From the data below, set down exactly the lines between the one holding "Task: estimate the DFT-r2SCAN result for the" and the one holding "Task: estimate the r²SCAN-D4//ωB97X-D3(BJ)", inclusive, and no others.

[Source records]
* * * * * * *
Computed values

Q: What does DFT-r2SCAN give for Mg on a lattice site in tungsten (W) (space group #229)?
A: The relaxation volume (216-site supercell) is 0.3 Å³, the distance from the defect atom to the nearest W atom is 2.79 Å and the Bader charge of the Mg defect atom is 1.59 e.

Task: estimate the DFT-r2SCAN result for slip on (010) with slip vector [001] in platinum silicide (PtSi) (space group #62) (between atomic planes 1.80 Å apart, axes b < a < c).
Answer: slip vector length 5.951 Å

Q: What does r²SCAN+rVV10 give for N adsorbed on clean NiAl(110), coverage 4.3 nm⁻² (0.92 nm² cell) (remark: a rebuilt layer, which a real surface needn't reach; from a provisional projection)?
A: The mean ICOHP of the intact back bonds to Ni before the modification (surface Al bonded to 1 N of the added atoms) is -1.36 eV and the mean ICOHP of the intact back bonds to Ni after the modification (surface Al bonded to 1 N of the added atoms) is -1.27 eV.

Task: estimate the HSE06-D3(BJ)//r²SCAN+rVV10 result for the reaction N-H* + GeH4 → N-GeH3* + H2 on amorphous Si3N4 with 4.3 NH2 and 4.3 NH per nm² (1.16 nm² cell) (remark: r2SCAN+rVV10 missed its lab check on barriers; its edge-sharing tetrahedra may be unusually reactive; one patch of a glass that a learned potential made; the slab has a lower form).
Answer: activation barrier (from the adsorbed state) 1.94 eV and transition-state energy (relative to the separated reactants) 1.49 eV

Q: What does RPBE on r²SCAN geometries give for one impact of a neutral 25 eV F atom on fluorinated monoclinic HfO2(-111), with 18.3 F per nm² (incident along the normal, on a line that passes 1.14 Å from F 1.0 Å above the top and 1.30 Å from Hf 0.5 Å below the top, slab at 0 K, at the moment of the greatest force on the projectile) (remark: not checked against measurements; one trajectory, not a mean)?
A: The potential energy (relative to the slab at rest and the projectile far away) is 12.11 eV.

Q: What does RPBE on rescaled r²SCAN geometries give for (111) cleavage through a layer of substitutional P on Cu sites in copper (Cu) (space group #225) (4.52 P per nm² or 1 per 4 primitive cells of the plane, neutral cell, cut between atomic planes 2.06 Å apart) (remark: not checked against measurements)?
A: The change in the rigid work of separation per P atom (from the pure crystal's) is -0.72 eV, the peak traction (in rigid separation, estimated at r2SCAN's peak opening) is 14.5 GPa and the relative change in the peak traction (from the pure crystal's, estimated at r2SCAN's peak opening) is -16.3 %.

Task: estimate the DFT-r2SCAN result for the V_N–S complex in titanium mononitride (TiN) (space group #225) (S next to 6 Ti) (remark: rough, from a coarse k-mesh).
Answer: relaxation volume 11.9 Å³

Task: estimate the r²SCAN-D4//ωB97X-D3(BJ) result for the reaction TiCl₃(OSiH₃)(g) + e⁻ → TiCl₂(OSiH₃)⁻(g) + Cl(g) (remark: not checked against measurements).
Answer: thermochemical threshold energy at 0 K 2.79 eV

Q: What does DFT-HSE06 give for a Ba dopant on a Zr site in monoclinic zirconium dioxide (space group #14) (with the pure elements as reservoirs) (remark: a hybrid suits this metal reservoir poorly; not checked against measurements)?
A: The formation energy with Fermi level in mid gap is 6.67 eV, the most stable charge with Fermi level in mid gap is -2 e, the formation energy with Fermi level at valence band top (charge +2) is 7.45 eV, the formation energy with Fermi level at valence band top (charge +1) is 8.03 eV, the formation energy with Fermi level at valence band top (charge 0) is 9.07 eV and the formation energy with Fermi level at valence band top (charge -1) is 10.46 eV.

Task: estimate the r²SCAN + Kubo-Greenwood on PBEsol geometries result for randomly placed Si atoms on V sites in V3Si (space group Pm-3n) (6.2 per 100 lattice sites, or 8% of the V sites, atoms at rest, averaged over directions) (remark: not checked against measurements).
Answer: residual resistivity 124 μΩ cm and residual resistivity per defect concentration 20 μΩ cm per % of sites

Task: estimate the r²SCAN+rVV10 result for SiMe3(NHSiMe3) adsorbed on Ru(0001), with a full layer of H in fcc hollows (coverage 0.99 per nm², intact).
Answer: net Bader charge on the adsorbate -0.02 e and work function change on adsorption -0.01 eV

Task: estimate the PBE0-D3(BJ)//ωB97X-D3(BJ) result for gaseous Co(NMe2)2 (name: bis(dimethylamido)cobalt) (remark: not checked against measurements; a ground state's spin is unsure).
Answer: adiabatic ionization energy 6.62 eV

Q: What does harmonic transition-state theory on RPBE//rev-vdW-DF2 give for CCHC* → CHC* + C* on Ir(211)?
A: The log10 of the forward rate constant in s⁻¹ (200 °C) is 1.5, the log10 of the forward rate constant in s⁻¹ (300 °C) is 3.6, the log10 of the forward rate constant in s⁻¹ (400 °C) is 5.0 and the log10 of the backward rate constant in s⁻¹ (300 °C, per site at unit coverages) is -0.8.

Task: estimate the DFT-HSE06 result for Hg on Si's site in α-quartz SiO2 (space group P3221) (net spin 1 μB at charge +1 and 0 μB at charge 0) (remark: it has rearranged away from the named sites; the same atoms are lower as another defect).
Answer: mass-weighted displacement ΔQ between the charge states (+1/0) 2.46 amu^½ Å and largest displacement of an atom between the charge states (+1/0) 0.17 Å

Q: What does DFT-r2SCAN give for the V_Si–F complex in palladium silicide (Pd₂Si) (space group #189) (the lowest of the inequivalent Si sites, F next to 1 Si, host Si displaced off the lattice sites)?
A: The vibrational energy ħω of F in the fixed host (lowest of three modes) is 23 meV, the vibrational energy ħω of F in the fixed host (middle of three modes) is 23 meV and the vibrational energy ħω of F in the fixed host (highest of three modes) is 49 meV.

Task: estimate the PBE0-D3(BJ)//ωB97X-D3(BJ) result for the gas-phase dissociative electron attachment e⁻ + InMe2(hfac) → InMe(hfac)⁻ + CH3 (hfac: hexafluoroacetylacetonato) (remark: not checked against measurements).
Answer: thermochemical threshold energy at 0 K 0.49 eV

fcc nickel was studied in PBEsol, where its atomic volume equals 10 Å³ per atom. When Ni (Fm-3m) is measured, the volume is 10.94 Å³/atom (diffraction).
monoclinic Zr₄Nb₂CN₅ (Pm, No. 6) was studied in PBEsol, where its atomic volume equals 11 Å³ per atom.
Within GFN1-xTB (tight binding), orthorhombic Ag₇Cd (Cmmm, No. 65) (biaxially strained by -1% in the (010) plane) is found to have an atomic volume of 19 Å³ per atom.
AgAuCl2 (R-3m) was studied in PBEsol, where its atomic volume equals 20 Å³ per atom.
tetragonal ZrGeO₄ (zirconium germanate) (I4̄m2, No. 119) was studied in PBE+U, where its atomic volume equals 13 Å³ per atom. When ZrGeO4 (I41/a) is measured, the volume is 10.41 Å³/atom (diffraction).
Within rVV10, Pb3Si4C3Ge4 (R3m) is found to have an atomic volume of 20 Å³ per atom.
trigonal ordered Al₀.₅In₀.₅N (P3m1, No. 156) was studied in PBEsol, where its atomic volume equals 12 Å³ per atom.
Within EAM (force field), L12 Fe3Pt (Pm-3m) is found to have an atomic volume of 12 Å³ per atom. In experiments on it, the volume is 12.97 Å³/atom (diffraction).
trigonal TiPt₂Se₆ (P3̄m1, No. 164) (uniaxial strain ∥ [11̄00]: +1.2%) was studied in PBE+D3(BJ), where its atomic volume equals 21 Å³ per atom.
monoclinic In₂GaAlS₆ (Cm, No. 8) was studied in MACE-MPA-0 (machine-learned potential), where its atomic volume equals 23 Å³ per atom.
Within PBE, cubic Ta₂MoCd (Fm3̄m, No. 225) is found to have an atomic volume of 18 Å³ per atom.
rhombohedral Bi₅Sb₃ (R3m, No. 160) (uniaxial strain ∥ [112̄0]: +0.8%) was studied in PBE, where its atomic volume equals 35 Å³ per atom.
Within r2SCAN, rhombohedral InScO₃ (R3̄c, No. 167) is found to have an atomic volume of 12 Å³ per atom.
rhombohedral ordered Sn₀.₂Si₀.₃Ge₀.₅ (R3m, No. 160) (uniaxial strain ∥ [11̄00]: -3%) was studied in SevenNet-l3i5 (machine-learned potential), where its atomic volume equals 24 Å³ per atom.
Within PBE, orthorhombic MgCr₂O₄ (magnesium chromite) (Cmc2₁, No. 36) (uniaxial strain ∥ [001]: +0.5%) is found to have an atomic volume of 10 Å³ per atom. Measurements on unstrained MgCr2O4 (Fd-3m) find a volume of 10.33 Å³/atom (diffraction).
tetragonal BaAl₂HfO₆ (I4̄2m, No. 121) was studied in PBEsol, where its atomic volume equals 11 Å³ per atom.
Within SevenNet-l3i5 (machine-learned potential), rhombohedral VCo₃Si₄ (R3, No. 146) is found to have an atomic volume of 12 Å³ per atom.
wurtzite copper hydride was studied in PBE, where its atomic volume equals 8 Å³ per atom. Experiment gives CuH (P63mc) a volume of 8.36 Å³/atom (diffraction).
Within SevenNet-0 (machine-learned potential), trigonal BeZn₃S₄ (P3m1, No. 156) is found to have an atomic volume of 19 Å³ per atom.
Within PBEsol, rhombohedral GaFeO₃ (R3̄, No. 148) (uniaxial strain ∥ [11̄00]: -1.5%) is found to have an atomic volume of 10 Å³ per atom.
hexagonal Ti₃Pb (P6₃/mmc, No. 194) was studied in PBEsol, where its atomic volume equals 18 Å³ per atom.
monoclinic CoPt₃Ge₄ (Pm, No. 6) (biaxially strained by -1.6% in the (010) plane) was studied in PBE, where its atomic volume equals 16 Å³ per atom.
orthorhombic Ir₃Ni₂Ge₂Si₃ (Cmmm, No. 65) was studied in PBE+D3(BJ), where its atomic volume equals 14 Å³ per atom.
Within PBE+D4, trigonal ordered Cd₀.₅Zn₀.₅Se (P3m1, No. 156) is found to have an atomic volume of 26 Å³ per atom.
rhombohedral ordered CdSe₀.₅Te₀.₅ (R3̄m, No. 166) (biaxially strained by -1.2% in the (0001) plane) was studied in PBEsol, where its atomic volume equals 24 Å³ per atom.
Within PBEsol+D3(BJ), Mg5ZnO6 (Cmmm) is found to have an atomic volume of 9 Å³ per atom.
Within LDA, ScGa2AlS6 (R3) is found to have an atomic volume of 18 Å³ per atom.
Within PBE, orthorhombic Li₂PbIn (Pmmm, No. 47) (P4/mmm site ordering, fraction of unlike pairs = 33%) is found to have an atomic volume of 21 Å³ per atom.
rock-salt magnesium telluride (pressurized to 3 GPa) was studied in PBE, where its atomic volume equals 25 Å³ per atom. Experimentally, MgTe (P63mc) at ambient pressure has a volume of 33.00 Å³/atom (diffraction).
Within CHGNet 0.3.0 (machine-learned potential), cubic MnZn (Pm3̄m, No. 221) (remark: not the ground state) is found to have an atomic volume of 14 Å³ per atom. In experiments on MnZn (Pm-3m), the volume is 14.47 Å³/atom (diffraction).
Within LDA, hcp Ag (P63/mmc) (started as hcp) is found to have an atomic volume of 16 Å³ per atom. Experimentally, it has a volume of 17.81 Å³/atom (diffraction).
Ag2HN (R3m) was studied in r2SCAN, where its atomic volume equals 13 Å³ per atom.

Calculations on In₄P₃As (space group Amm2, #38) with PBEsol yield a lowest optical phonon frequency at Γ (imaginary shown as negative) of 46.88 cm⁻¹.
Calculations on K4ZnSbAs (space group R3m) with PBE (remark: doubtful) yield an orientationally averaged electronic relative permittivity εr,∞ of 5.205.
Calculations on Hf₃ZrCN₃ (space group R3m, #160) with PBEsol yield a density of electronic states g(E) within roughly 0.2 eV on either side of the Fermi level of 0.291 states/eV per atom.
Calculations on cubic BaSnO3 (space group Pm-3m) with MACE-MPA-0 (machine-learned potential) yield a Hill-averaged shear modulus GH of 83.01 GPa, an aggregate Young's modulus Y (VRH) of 206.1 GPa, a C11 of 246.6 GPa, a C12 of 76.01 GPa, a C44 of 81.51 GPa and a Poisson's ratio νH in the Hill approximation of 0.241. Experimentally, it has a shear modulus of 99.9 GPa (cubic, ceramic, 298 K, about 95% dense), a Young's modulus of 244 GPa (cubic, ceramic, 298 K, about 95% dense) and a Poisson's ratio of 0.221 (polycrystal, 95% dense, ultrasonic pulse-echo).
Calculations on Al₄PAs₃ (space group Pmm2, #25) with PET-MAD-S 1.6+D3(BJ) (machine-learned potential) yield a Hill-averaged shear modulus GH of 42.04 GPa, an aggregate Young's modulus Y (VRH) of 105.7 GPa, a Poisson's ratio νH in the Hill approximation of 0.257, a theoretical Vickers hardness (Hv, empirical model) of 6.348 GPa, a longitudinal wave speed cL in a polycrystal of 6.119 km s⁻¹ and a transverse acoustic velocity vT in polycrystalline form of 3.499 km s⁻¹.
Calculations on delta-HAlO₂ (space group Pnnm, #58) with PBE0 yield a theoretical E_gap of 8.69 eV.
Calculations on ZrTaGe₂ (space group Pmmm, #47) with PBE yield a density of electronic states g(E) within roughly 0.2 eV on either side of the Fermi level of 0.517 states/eV per atom and a mean Fermi velocity ⟨vF⟩ of 5.771 10⁵ m/s.
Calculations on Sr₂RuSnO₆ (space group P4/mmm, #123) (P = 8 GPa) with r2SCAN (remark: not the ground state) yield a density of electronic states g(E) within roughly 0.2 eV on either side of the Fermi level of 0.178 states/eV per atom.
Calculations on BiAlO₃ (space group R3m, #160) (P = 7.5 GPa) with PBE yield a mean atomic volume of 10.8 Å3/atom.
Calculations on 4H-zinc sulphide (-0.75% (0001) biaxial strain) with PBE+D3(BJ) yield an E(ε) − E(0) of 0.855 meV per atom and a mean in-plane stress σ∥ (positive = tensile) of -0.847 GPa.
Calculations on Cd₂Si₂P₃I₃ (space group Cm, #8) (P = 4 GPa) with rev-vdW-DF2 yield a lattice parameter a of 19.73 Å, a lattice parameter b of 3.667 Å, a unit-cell parameter c of 6.305 Å, a theoretical density of 5.622 g cm⁻³, a mean nearest-neighbour (NN) spacing of 2.591 Å and a distance from silicon to the closest atom in its first coordination shell of 2.351 Å.
With LDA, we obtain for MgPb₄Se₃Te₂ (space group Cm, #8) (remark: doubtful: it includes the strain energy of another functional's geometry) an E_f of -0.58 eV atom⁻¹.
Calculations on HfZr₃Au₆In₆ (space group I4̄2m, #121) (-1.6% (001) biaxial strain) with r2SCAN (remark: doubtful) yield an E(ε) − E(0) of 5.461 meV per atom.
With SevenNet-0 (machine-learned potential), we obtain for CoAgCu₆ (space group P4/mmm, #123) (-1% (001) biaxial strain) a mean atomic volume of 12.5 Å3/atom.
With PBE, we obtain for Co5Ni2Cu (space group P3m1) (on the lattice of Co5Ag2Cu) a net spin moment of 1.21 μB per atom.
Calculations on Hf₃GeO₈ (space group Cm, #8) with PBE yield a theoretical density of 7.398 g cm⁻³, a mean nearest-neighbour (NN) spacing of 1.948 Å, a lattice parameter a of 12.88 Å, a lattice parameter b of 3.909 Å, a unit-cell parameter c of 6.875 Å and a cell angle beta (conventional cell) of 107.3 degrees.
With PBEsol, we obtain for W₂NbGeSi₅ (space group I4mm, #107) a mean atomic volume of 13.9 Å3/atom.
Calculations on MgZnSe2 (space group R3m) with PET-OMat-S+D3(BJ) (machine-learned potential) yield a lowest optical phonon frequency at Γ (imaginary shown as negative) of 49.02 cm⁻¹.
With MACE-MPA-0 (machine-learned potential), we obtain for ScCuOSe (space group Pmm2) (on the lattice of ScCuOTe) (remark: doubtful: it relaxed to a cell whose proportions differ from the given one's by over 8%; without LO-TO splitting) a highest optical phonon frequency at Γ of 362 cm⁻¹.
With PBE, we obtain for Ti₄B₃C (space group Pm, #6) a lattice parameter a of 4.537 Å, a lattice parameter b of 2.985 Å, a unit-cell parameter c of 6.065 Å, a theoretical density of 4.769 g cm⁻³, a mean nearest-neighbour (NN) spacing of 2.045 Å and a cell angle beta (conventional cell) of 90.00 degrees.
With PBEsol, we obtain for MgGeO2 (space group Amm2) (at 5 GPa) a mean atomic volume of 11.0 Å3/atom.
Calculations on Si2CGe (space group P3m1) (+3% biaxial strain in the (0001) plane) with r2SCAN yield a density of electronic states g(E) within roughly 0.4 eV on either side of the Fermi level of 0.129 states/eV per atom.
With PBEsol, we obtain for Hf₂GeSiO₈ (space group I4̄, #82) (uniaxial [100] strain of +3%, laterally clamped) (remark: doubtful) an E(ε) − E(0) of 11.21 meV per atom.
With LDA, we obtain for chromium sulfur bromide (space group Pmmn, #59) (P = 4 GPa) a mean atomic volume of 18.8 Å3/atom.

compound; space group; system; functional; remark; result
ruthenium interstitial in hydrogenated SiCN glass, 39 at.% hydrogen; -; net charge -1, mean of per-cell minimum-energy sites; r²SCAN; the glass is a bond-switching model; "net Bader charge of Ru -0.34 e; spin moment of the whole cell (N↑ − N↓) 1 μ_B"
the reaction CH3N* → CH3* + N* on Si-terminated ZrSi2(021) (axes c < a < b); -; -; r2SCAN+rVV10//rev-vdW-DF2; the same calculation in rev-vdW-DF2 missed its lab check; reaction barrier measured from the adsorbed reactant 2.21 eV
adsorbed HBr on a bare β-Ga2O3 (010) surface; -; molecularly adsorbed at 0.73 per nm²; RPBE-D3//r2SCAN+rVV10; "not checked against measurements; the surface is metastable, as it has a lower form; at best metastable, as a reacted form is lower in r2SCAN+rVV10"; adsorption energy, negative when adsorption is favourable -0.54 eV
process CF3CO(g) + e⁻ → CF3C(g) + O⁺(g) + 2e⁻; -; parent molecule: trifluoroacetyl radical; PBE0-D3(BJ)//ωB97X-D3(BJ); not checked against measurements; reaction threshold energy from thermochemistry at 0 K 21.95 eV
amorphous SiO2 surface with an OH density of 4.1 nm⁻²; -; "reaction O-H* + MoO2Cl2 → O-MoO2Cl* + HCl at a full inhibitor layer of methanesulfonic acid (bound by MeSO3H + OH* → CH3SO3* + H2O; 3.4 per nm²), A = 1.45 nm² per cell"; r2SCAN+rVV10; "one patch of a glass that a learned potential made; the slab has a lower form"; "Bader charge on the reacting O atom in the transition state -1.43 e; Bader charge on the reacting H atom in the transition state 0.49 e; Bader charge on the reacting Mo atom in the transition state 2.53 e; Bader charge on the reacting Cl atom in the transition state -0.47 e"
the gas-phase dissociation AlH2(NMe3)⁺ → AlH2⁺ + NMe3; -; -; ωB97M-V//ωB97X-D3(BJ); not checked against measurements; reaction energy for dissociation at 0 K 3.03 eV
gas-phase ion-pair formation e⁻ + GeH2Me → GeHMe⁺ + H⁻ + e⁻; -; -; CCSD(T)//ωB97X-D3(BJ); not checked against measurements; reaction threshold energy from thermochemistry at 0 K 10.12 eV
perfect crystal of CsCl-type IrAl; -; 0 K tensile loading normal to (111), laterally clamped and unsheared, slip excluded by the minimal cell, tension-positive convention; r²SCAN; -; "normal traction at 0% strain 0.1 GPa; normal traction at 3% strain 11.5 GPa; normal traction at 6% strain 19.7 GPa; normal traction at 9% strain 25.5 GPa; normal traction at 12% strain 29.7 GPa; normal traction at 15% strain 32.8 GPa"
otherwise clean silicon(001)-2×1, strained by +3.0% in-plane; -; "reaction SiH2Cl* → SiHCl* + H* (decomposition of an adsorbed fragment; the group's H moves to a surface Si atom that is three or more bonds from its site, and its Si atom bonds to a surface Si atom that is two bonds from its site) at the two atoms of one dimer (Si-SiH2Cl and Si-Cl), A = 2.51 nm² per surface cell"; r2SCAN+rVV10; "not checked against measurements; a bare dimer is flat rather than buckled in some state; on this stretched face a flat dimer may be lower"; "ΔrE -0.93 eV; reaction energy to the product, at the best site found -1.00 eV"
zinc-blende Si0.5Ge0.5; F-43m; V_Ge defect, an ordered alloy, charge -1, spin 1/2, about Cs symmetry, nucleus: Ge with 4 Si at 2.40 to 2.46 Å, 2.46 Å from the atom with the most spin; PBEsol on HSE06 geometries; "a lower, rearranged state exists; the state is in doubt; the ground state is unsure"; local spin population from Voronoi analysis 0.047 electrons
amorphous TiO2 with 4.1 OH per nm²; -; TiCl4 adsorbed, 1.46 nm² cell; transition-state theory on rev-vdW-DF2//r2SCAN+rVV10; "not checked against measurements; one patch of a glass that a learned potential made; the adsorbed molecule has a nearly broken bond"; "Arrhenius activation energy for molecular desorption (250 °C) 1.11 eV; log10(k_des/s⁻¹) for molecular desorption at 150 °C 4.4; log10(k_des/s⁻¹) for molecular desorption at 250 °C 7.0; log10(k_des/s⁻¹) for molecular desorption at 350 °C 8.7; log10(k_des/s⁻¹) for molecular desorption at 450 °C 9.9"
ordinary germanium-germanium bond near the boundary between nitridated GeO2 and the Ge(001) surface; -; 1.1 Å into the Ge from interface 2, total charge 0, reaction: among the atoms of Ge-Ge + H2O, a step that breaks Ge-Ge and O-H and forms Ge-H and Ge-H; RPBE + transition-state theory with a kT/h prefactor; "one path at one site in one model; a more direct path may be much lower; not checked against measurements"; "log10(kf/s⁻¹) with zero-point energy correction at 125 °C -10.5; log10(kf/s⁻¹) with zero-point energy correction at 400 °C -0.7; base-10 logarithm of the reverse rate constant (s⁻¹) including zero-point energy at 125 °C 0.1; base-10 logarithm of the reverse rate constant (s⁻¹) including zero-point energy at 400 °C 5.6"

formula; symmetry; system; functional; remark; result
adsorbed SiF on the Ru/Si-terminated (110) surface of CsCl-type RuSi; -; in-plane cell area 0.97 nm²; rev-vdW-DF2; "not checked against measurements; the surface itself rearranges"; "mean formation energy per adsorbate (9.3 per nm², against HF(g), SiH4(g) and H2(g)) -1.60 eV; mean formation energy per adsorbate (10.3 per nm², against HF(g), SiH4(g) and H2(g)) -1.55 eV; mean formation energy per adsorbate (12.3 per nm², against HF(g), SiH4(g) and H2(g)) -1.35 eV"
BaBi3; Pm-3m; -; r²SCAN; "without dispersion, so weakly bound layers or chains may lie too far apart; the lattice has imaginary phonons at 295 K in one or more functionals"; lattice constant a 5.146 Å
NiSi2 (nickel disilicide); Fm-3m; interstitial cobalt (Co_{i}); RPBE; "not checked against measurements; the real crystal may never be dilute in its defects"; "formation energy relative to that of Co's most stable site (extreme Ni-rich limit, where a native defect costs no energy) 1.94 eV; formation energy relative to that of Co's most stable site (extreme Si-rich limit, where a native defect costs no energy) 3.26 eV; formation energy relative to that of Co's most stable site (chemical potentials midway between their two extremes) 2.60 eV"
SiH(CH3)3* dissociation to Si(CH3)3* + H* on Si/Ru(0001) with 11.8 Si atoms/nm²; -; in-plane cell area 1.02 nm²; rev-vdW-DF2; "this method missed its lab check on clean surfaces' barriers; the surface itself rearranges; the layer rearranges into a lower form than its reference; counts from the reactant's rearranged layer"; activation barrier from the adsorbed reactant 0.29 eV
amorphous SiO2 surface with OH at an areal density of 4.1 nm⁻²; -; "C atom (in a molecule with no bond to the surface; bonded to 3 H and O; one of 3 alike) of intact adsorbed SiPh(OMe)3, at a coverage of 0.69/nm²"; r²SCAN on r²SCAN+rVV10 geometries; "one small patch, and a learned potential made the glass; the surface is metastable, as it has a lower form"; "Bader charge of C (ground state) 0.43 e; Bader charge of C (with the core hole, counting its charge) -0.59 e; adsorbate's gain of Bader electrons with the core hole (which overstates the charge transfer) 0.05; range of the initial-state C 1s shifts over the like atoms (highest less lowest) 0.14 eV"
free-standing HfO2 slab (parent phase: antipolar orthorhombic Pbca, orientation: (100), cation layers: 4); -; bare slab, Miller indices for a 10.0 × 5.2 × 5.0 Å cell; r²SCAN+rVV10; "not checked against measurements; it may have no barrier to the lower form; only metastable"; "mean bond length in cation layer 1 (counted from the surface, mean of both faces) 2.074 Å; mean bond length in cation layer 2 (counted from the surface, mean of both faces) 2.131 Å"
3C-SiC:Sn (F-43m, [Sn] = 1.5×10²¹ cm⁻³, 3.12% of Si sites); -; neutral dopants arranged periodically, fixed undoped r2SCAN cell, without spin-orbit interaction; LAK on r²SCAN geometries; not checked against measurements; number of free carriers per dopant in the host's bands 0.00
zinc-blende boron phosphide; -; hafnium atom occupying a boron lattice site (Hf_{B}), growth conditions chosen to minimise the dopant's formation energy, chemical potentials of -2.34 eV (Hf) and -0.43 eV (B) referenced to the elements; r²SCAN with HSE06 band edges; "not converged with the cell's size; the defect may not keep this charge in a larger cell; not checked against measurements"; formation energy with Fermi level at valence band top (charge +2) 6.19 eV
low-density a-InGaZnO4 (ρ = 5.24 g/cm³); -; "O atom (bonded to 2 In and 2 Zn; 3.13 Å from the defect) at interstitial H (charge -1; as H on metal; nearest metals In at 1.8 Å, In at 2.8 Å, Ga at 3.0 Å, Zn at 3.2 Å and In at 3.3 Å)"; HSE06 on r²SCAN geometries; "such values missed their lab check; a learned potential made the glass; usually not the lowest form at this charge; includes a lasting rearrangement of the glass"; quadrupole coupling C_Q of ¹⁷O 5.99 MHz
wurtzite-type CoO(0001) surface with a bridging OH coverage of 5.7 nm⁻² (model of the native oxide of Co); -; "reaction [C4H9S]* + MoCl5 → Cl* + [C4H9S]MoCl4 at a full inhibitor layer of butanethiol (bound by BuSH + OH* → C4H9S* + H2O; 5.7 per nm²), supercell area 1.40 nm², p_gas = 10 Pa"; transition-state theory on optB88-vdW//r²SCAN+rVV10; "not checked against measurements; a higher saddle may lie on the way; from a constrained structure, not a true saddle; in the adsorbed product the ligand only bridges to the surface; its electronic state is in doubt; other bonds change too; the separated products may be too high; this method nearly closes the oxide's gap; with estimated vibrations"; "log10 of the net rate per site in s⁻¹, ignoring competing reactions (250 °C) -14.7; log10 of the net rate per site in s⁻¹, ignoring competing reactions (400 °C) -11.5; log10 of the net rate per site in s⁻¹, ignoring competing reactions (550 °C) -9.4"
an isolated pair of neutral Nb and Pd atoms; -; lowest electronic state found, spin-unrestricted; scalar-relativistic r²SCAN; -; "expectation value of S² (0.7 Å apart) 3.91; expectation value of S² (0.8 Å apart) 3.80; expectation value of S² (0.9 Å apart) 3.80; expectation value of S² (1 Å apart) 3.80; expectation value of S² (1.1 Å apart) 3.79; expectation value of S² (1.2 Å apart) 3.76"
reaction NH2* + NH* → NH3* + N* on Mo/N-terminated β-Mo2N(001); -; -; rev-vdW-DF2; -; "N-H distance in the transition state (breaking bond) 1.20 Å; N-H distance in the transition state (forming bond) 1.45 Å; magnitude of the transition state's imaginary frequency (rigid slab) 991 cm-1; net Bader charge on the adsorbate in the transition state -1.25 e; zero-point correction to the forward barrier -0.13 eV"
* * * * * * *
Exercise output
Task: estimate the DFT-r2SCAN result for the V_N–S complex in titanium mononitride (TiN) (space group #225) (S next to 6 Ti) (remark: rough, from a coarse k-mesh).
Answer: relaxation volume 11.9 Å³

Task: estimate the r²SCAN-D4//ωB97X-D3(BJ) result for the reaction TiCl₃(OSiH₃)(g) + e⁻ → TiCl₂(OSiH₃)⁻(g) + Cl(g) (remark: not checked against measurements).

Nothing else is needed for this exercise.